Q5: Pros and Cons for building a treebank for grammars in a particular formalism vs. building a general purpose treebank and extracting grammars from the treebank?

* CCG: Julia Hockenmaier

* LFG: Josef van Genabith

* HPSG: Dan Flickinger

* LTAG: Fei Xia

* Dependency: Fei Xia/Owen Rambow

(6) 11:30-12:30: Treebanks as Training data for Parsers (Owen)

7 mins each + 3 QA, + 30 minutes discussion; total 60 mins

Q1: What do you really care about when you're building a parser?

Q2: What works, what doesn't?

Q3: What info (e.g., function tags, empty categories, coindexation) is useful, what is not? Do you prefer a more refined tagset for parsing? Will marking adjunct/argument distinction be useful? What about subcats?
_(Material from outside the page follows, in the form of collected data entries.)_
First-principles data

crystal  space group  case  functional  remark  result
Cs₃FeS₃  P6₃/m  -  DFT (r2SCAN)  -  largest site-resolved magnetic moment 3.53 μB; μ0M 0.00 T; ferromagnetic stabilization energy relative to the lowest competing magnetic order -4 meV per magnetic atom
K₂ZnS₂  Ibam  -  r2SCAN+rVV10  -  mass per unit volume 2.69 g/cm³; decomposition energy (negative if stable) -46 meV per atom; cohesion energy 3.21 eV atom⁻¹
Mn4FeCo7Si4  P-43m  -  DFT (r2SCAN)  -  largest site-resolved magnetic moment 3.00 μB; μ0M 1.28 T; magnitude of the spin polarisation P at the Fermi energy 100 %
NaReO₃  Fd3̄m  no spin  DFT (r2SCAN)  -  V/N 13.3 Å^3/atom
Ca3Rh2Be2Si4  Immm  -  DFT (r2SCAN)  -  ΔHf -0.66 eV atom⁻¹
Mn₃Ni₂PdAs₃  I4̄m2  -  DFT (r2SCAN)  -  calculated band gap Eg 0.00 eV
LaPa₂Zn₉  R3̄m  -  DFT (r2SCAN)  the magnetic order is undecided  net spin moment 0.12 Bohr magnetons per atom
TaFe₃  Fm3̄m  -  DFT (r2SCAN)  -  largest site-resolved magnetic moment 2.85 μB; μ0M 1.30 T; magnitude of the spin polarisation P at the Fermi energy 28 %; ferromagnetic stabilization energy relative to the lowest competing magnetic order 119 meV per magnetic atom
HfZr2O5Te  P-3m1  -  r2SCAN+rVV10  -  net spin moment 0.00 Bohr magnetons per atom
Sb₂C₆PF₉  Pm  -  r2SCAN+rVV10  -  bulk modulus B 48 GPa
MoSiN₂S  P3m1  -  r2SCAN+rVV10  -  mass per unit volume 4.90 g/cm³; decomposition energy (negative if stable) 67 meV per atom; cohesion energy 5.73 eV atom⁻¹
Li₃Mg₂Hg₂  R3̄m  -  DFT (r2SCAN)  -  ΔHf -0.28 eV atom⁻¹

Q4: How does grammar writing interact with treebanking?

Q5: What methodological lessons can be drawn for treebanking? How is quality control done?

Q6: What are advantages and disadvantages of pre-processing the data to be treebanked with an automatic parser?

Q7: What are the advantages of a phrase-structure and/or a dependency treebank for parsing?

* Chris Manning

* Jan Hajic

* Joakim Nivre

(7) 12:30-13:30: LUNCH

(8) 13:30-15:00: Language-Specific Issues (Owen)

5 mins each + 5 QA, + 20 minutes discussion; total 90 mins

Pick one or two interesting constructions, discuss representational problem, and show possible dependency vs phrase structure representations

Q1: What are the advantages of a phrase-structure and/or a dependency

treebank for this particular language?

* German: Sandra Kuebler

* Chinese: Bert Xue

* Hindi: Dipti Sharma

* Persian: Pollet Samvelian

* Czech: Jan Hajic

* Turkish: Kemal Oflazer

* Korean: Chung-Hye Han

(9) 15:00-15:30: BREAK

(10) 15:30-16:30: General Discussion

Q1: Is the hypothesis correct? Do you have counter-examples to the hypothesis? What do you see as major obstacles for the PSó DS conversion?

Q2: What information should be included in a treebank?

Q3: What are the advantages of PS and/or DS for a particular task (parsing, grammar extraction, semantics) or for a particular language?

Q4: What is the relation between grammars and treebanks?

Q5: Which language should the next treebank effort be aimed at?